Filmmaker Frederick Wiseman puts his focus on Le Crazy Horse de Paris, the French cabaret

Photo: , License: N/A


Crazy Horse

Directed by Frederick Wiseman

At the Charles Theatre April 7, 9, and 12 as part of the Charles Revival Series

Crazy Horse is no different, at root, than the many previous plain-spoken documentaries by venerable filmmaker Frederick Wiseman. As he did in films such as Boxing Gym and Public Housing, he selects an institution and dedicates himself to an extended period of filming, as unobtrusively as possible, what goes on there, then edits his footage into a straightforward onscreen portrait. For his most recent film, however, the institution on which he chose to focus is Le Crazy Horse de Paris, the French cabaret famed for its extravagant nude review. The result is a film that brings to mind, in the best possible way, the old joke about reading Playboy for the articles.

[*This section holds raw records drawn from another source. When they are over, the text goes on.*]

Relaxed surfaces of SnCd5Sb4Li6 (I-4)

Miller indices refer to the conventional cell with roughly a = 10.6 Å, c = 6.7 Å. A slab's termination, or an adsorbate's site, needn't be the most stable one. Unless it was free, the lattice is the bulk crystal's, which may come from another functional.

A (132) slab (25 Cd, 30 Li, 20 Sb and 5 Sn atoms), relaxed in r2SCAN+rVV10 with the first 16 atoms held:
80
Lattice="8.1917 0 0 -2.8131 19.2787 0 0 0 24.1462" pbc="T T F"
Cd 2.737 0.84 11.95
Li 0.002 2.967 11.905
Cd -0.174 8.62 11.978
Sb 0.026 11.576 11.986
Sn 0 0 12.074
Sb 2.782 3.781 12.133
Li 5.441 4.82 12.074
Li 2.629 6.59 12.143
Sb 5.33 7.672 12.125
Cd 2.689 9.639 12.074
Li 5.596 10.565 12.103
Cd 2.756 12.679 12.128
Li -0.062 14.459 12.074
Sb 2.618 15.528 12.053
Li 2.53 18.435 12.147
Cd 5.438 16.418 12.241
Sn 2.326 15.603 6.822
Sb 2.331 4.125 7.115
Sb 5.561 7.689 7.146
Sb -0.106 11.541 7.122
Sb -2.491 19.081 7.116
Li 2.93 18.46 7.172
Li 2.784 6.996 7.256
Li -0.011 2.56 7.401
Li 5.504 10.632 7.407
Li -0.313 14.289 7.403
Cd -0.064 17.408 7.465
Cd -0.064 5.851 7.616
Li 2.566 1.292 7.696
Cd 4.855 5.051 7.9
Cd -0.171 8.932 7.924
Cd 2.189 12.967 7.913
Cd 4.756 16.519 8.011
Sb 4.23 0.031 9.537
Sb 6.801 3.813 9.509
Cd 4.191 8.656 9.55
Li 1.337 10.72 9.522
Cd 7.091 0.699 9.622
Li -1.355 12.488 9.616
Cd 1.584 16.235 9.568
Sb 4.077 11.618 9.663
Sb -1.439 15.394 9.728
Cd 1.6 4.794 9.844
Sn 1.468 7.675 9.816
Li 4.135 2.82 9.863
Li 6.697 6.767 9.911
Li 4.109 14.422 9.934
Li -1.418 18.278 9.894
Li 4.256 2.701 14.234
Li 4.083 14.448 14.208
Li 6.814 6.804 14.312
Cd -1.467 12.397 14.26
Li -1.367 18.378 14.348
Cd 6.933 0.923 14.422
Sb 6.769 3.91 14.395
Li 0.985 10.598 14.439
Sn 3.984 11.348 14.414
Cd 1.593 4.609 14.517
Sb -1.225 15.333 14.485
Li 1.454 16.367 14.477
Sb 1.303 19.248 14.543
Sb 1.384 7.736 14.562
Cd 4.238 8.466 14.681
Cd 2.162 12.7 16.026
Cd 5.11 16.749 16.014
Cd 4.771 4.938 16.134
Cd 2.273 1.424 16.151
Li -0.129 8.962 16.644
Li 5.49 10.286 16.63
Li -0.272 2.758 16.66
Cd -0.022 5.801 16.662
Cd 5.41 13.542 16.691
Li 2.743 18.344 16.771
Li 0.219 14.608 16.904
Sb 8.144 0.034 16.954
Li 2.939 6.87 16.969
Sb 5.736 7.517 17.032
Sb -0.395 11.816 16.99
Sb 3.02 15.188 17.061
Sn 2.341 4.041 17.291

A (211) slab (15 Cd, 18 Li, 12 Sb and 3 Sn atoms), relaxed in r2SCAN+rVV10 with the first 16 atoms held:
48
Lattice="8.1917 0 0 -4.0339 11.7878 0 0 0 25.1311" pbc="T T F"
Cd 6.847 2.343 11.046
Li 4.218 7.121 11.853
Li 3.941 2.365 11.972
Li 0.062 9.409 12.01
Li 0.159 4.765 12.13
Li 4.155 11.596 12.084
Sb 5.41 0.031 12.9
Sb 1.517 7.094 12.934
Sb 1.318 2.24 12.982
Sn 5.502 4.686 12.973
Sb -2.618 9.38 13.078
Cd 2.765 4.555 13.813
Cd -1.171 6.941 13.882
Li -1.283 11.752 13.937
Cd 2.754 9.561 13.97
Cd 6.78 2.374 14.085
Cd -2.647 9.445 7.571
Li 6.988 2.347 8.01
Li 2.606 9.326 8.308
Li -1.243 6.803 8.388
Li 2.896 0.003 8.49
Li 2.789 4.645 8.487
Sb 4.18 7.104 8.858
Sn -3.974 11.659 8.922
Sb -0.071 9.261 9.036
Sb 4.3 2.336 9.091
Sb 0.071 4.52 9.187
Cd 1.508 11.555 9.913
Cd 1.549 2.129 10.02
Cd 5.497 4.901 10.144
Li 1.396 6.956 10.057
Cd -2.814 9.425 10.379
Cd 4.118 7.076 14.687
Li 1.417 2.27 15.814
Li 1.34 6.83 15.807
Li 1.525 11.699 15.825
Li 5.596 4.582 15.897
Li -2.506 9.303 15.961
Sb -1.205 11.681 16.822
Sb 6.977 2.283 16.949
Sb 2.773 4.589 16.861
Sb -1.226 6.874 16.913
Sn 2.901 9.186 16.907
Cd -3.966 11.595 17.122
Cd 4.212 2.241 17.171
Cd 0.161 9.287 17.165
Cd 4.246 6.871 17.603
Li 0.131 4.591 17.67

A (210) slab (25 Cd, 30 Li, 20 Sb and 5 Sn atoms), relaxed in r2SCAN+rVV10 with the first 16 atoms held:
80
Lattice="6.6378 0 0 0 23.6832 0 0 0 24.1367" pbc="T T F"
Li 4.907 16.481 11.927
Cd 1.504 2.439 12.026
Li 5.049 2.51 11.971
Sb 0.027 9.503 11.959
Cd 1.815 16.536 11.997
Sb 6.611 18.837 12.039
Sn 0 0 12.068
Cd 3.319 0 12.068
Sb 6.611 4.846 12.098
Cd 1.815 7.147 12.139
Li 1.659 11.842 12.068
Li 4.978 11.842 12.068
Cd 1.504 21.244 12.111
Li 4.907 7.202 12.21
Sb 0.027 14.181 12.178
Li 5.049 21.173 12.166
Sb 6.565 0.051 7.118
Li 4.995 7.142 7.136
Sb 0.032 9.523 7.083
Sn 6.391 14.292 7.075
Li 4.889 16.988 7.093
Sb 6.596 19.094 7.175
Li 4.982 11.743 7.34
Cd 3.24 14.283 7.265
Sb 6.628 4.89 7.395
Li 4.947 21.431 7.377
Li 1.452 2.395 7.528
Cd 1.62 7.212 7.513
Li 5.175 2.397 7.58
Cd 1.257 11.972 7.716
Cd 1.049 16.662 7.844
Cd 1.257 21.408 7.914
Li 1.534 0.042 9.515
Cd 4.994 9.512 9.488
Sb 3.358 16.526 9.542
Li 1.708 9.556 9.578
Li 1.625 18.975 9.636
Li 5.053 18.97 9.597
Cd 5.2 23.651 9.588
Sb 3.275 2.251 9.663
Li 1.684 4.591 9.706
Cd 4.769 4.605 9.705
Sn 3.377 7.114 9.691
Sb 3.344 11.892 9.692
Cd 5.23 14.176 9.739
Cd 6.485 6.901 9.82
Sb 3.356 21.312 9.814
Li 1.609 14.253 9.894
Li 1.609 9.431 14.243
Sb 3.356 2.372 14.322
Cd 6.485 16.782 14.316
Cd 5.23 9.507 14.397
Sb 3.344 11.791 14.445
Sn 3.377 16.569 14.446
Li 1.684 19.093 14.431
Cd 4.769 19.078 14.432
Cd 5.2 0.033 14.549
Li 1.625 4.708 14.501
Li 5.053 4.713 14.54
Sb 3.275 21.433 14.474
Sb 3.358 7.157 14.595
Li 1.708 14.127 14.559
Cd 4.994 14.171 14.648
Li 1.534 23.641 14.622
Cd 1.257 2.275 16.223
Cd 1.049 7.021 16.293
Cd 1.257 11.711 16.421
Cd 1.62 16.471 16.623
Li 1.452 21.288 16.608
Li 5.175 21.286 16.557
Sb 6.628 18.793 16.741
Li 4.947 2.253 16.76
Li 4.982 11.94 16.797
Cd 3.24 9.4 16.872
Sb 6.596 4.589 16.962
Li 4.889 6.695 17.044
Li 4.995 16.541 17.001
Sb 6.565 23.632 17.019
Sn 6.391 9.391 17.062
Sb 0.032 14.16 17.054

A (301) slab (20 Cd, 24 Li, 16 Sb and 4 Sn atoms), relaxed in r2SCAN+rVV10 with the first 23 atoms held:
64
Lattice="10.5914 0 0 5.2957 11.2774 0 0 0 26.424" pbc="T T F"
Li 6.505 7.853 11.023
Sb 14.939 9.805 10.982
Li 10.591 3.952 11.441
Sb 2.141 2.065 11.512
Li 9.382 11.203 11.793
Cd 13.724 7.275 11.93
Sn 5.296 5.417 12.221
Li 7.497 3.447 12.543
Cd 6.425 10.965 12.722
Li 10.591 6.882 13
Sb 8.45 8.816 12.955
Sb 6.244 0.982 13.435
Cd 4.167 3.073 13.424
Li 13.686 10.443 13.524
Cd 5.296 8.347 13.779
Cd 7.459 6.215 13.924
Li 1.21 2.436 14.14
Sb 9.644 4.388 14.099
Sb 12.733 7.926 14.629
Li 10.591 9.812 14.558
Li 4.086 5.786 14.91
Cd 8.428 1.858 15.047
Sn 0 0 15.338
Sb 0.799 0.304 6.901
Cd 3.301 1.31 7.426
Li 8.278 9.797 7.516
Cd 10.437 2.775 7.551
Sb 4.275 4 7.663
Li 6.579 2.054 7.946
Cd 9.523 5.441 7.908
Cd 12.297 4.967 8.009
Sb 7.509 7.269 8.428
Li 5.474 9.317 8.417
Sn 10.677 10.862 8.803
Cd 6.205 4.918 9.562
Li 12.554 8.969 9.655
Li 10.8 0.849 9.758
Sb 8.487 3.042 9.767
Cd 4.473 2.047 9.972
Cd 9.436 8.661 10.142
Sb 11.511 6.47 10.347
Li 3.123 4.611 10.563
Cd 7.353 0.543 10.766
Li 8.605 5.865 10.923
Li 7.614 9.203 15.564
Li 5.283 1.427 16.079
Sb 3.156 3.483 16.126
Cd 11.519 5.467 16.069
Li 8.276 4.789 16.424
Cd 14.696 8.927 16.423
Cd 2.327 0.858 16.579
Sb 6.325 6.822 16.696
Li 11.753 8.335 17.298
Li 5.485 4.229 17.424
Sb 9.457 10.22 17.459
Sb 7.433 2.368 17.781
Cd 8.94 7.391 17.84
Li 9.425 0.386 17.883
Li 3.293 6.531 18.129
Li 6.297 9.308 18.33
Cd 11.981 10.995 18.425
Cd 9.709 3.709 18.634
Sn 11.118 5.999 18.912
Sb 14.011 9.205 19.118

The 61-year-old Crazy Horse is no mere strip club set up to bilk louche types out of their franc notes. The dancers are naked, or mostly so, but they are dancers, cast for their exquisite terpsichorean skills as much as their leggy builds and perfect skin, and the show itself is a series of big musical production numbers with lavish (if minute) costumes and gaudy sets. Wiseman’s cameras not only capture various performances from the show intact, they also zero in on the show’s director, Philippe Decouflé, as he works on getting together a new season’s show, casting new dancers, and discussing/squabbling with management and his fellow creative staffers over how the show should work and, here and there, what it means. Like Wiseman, the folks at the Crazy take their work very seriously.

Wiseman’s dedicatedly passive style of finding drama in his material means that scant narrative momentum emerges here, though the random backstage bits offer fleeting fly-on-the-wall fascination—from glimpses of Decouflé and company’s perfectionism to a handful of dancers cackling over a video of ballet bloopers. Fortunately, he can always cut to yet another Crazy Horse set piece, mini-suites of cheesy song, vibrant color, kitschy art direction, and toned flesh that come close to turning Vegas-style titillation into art.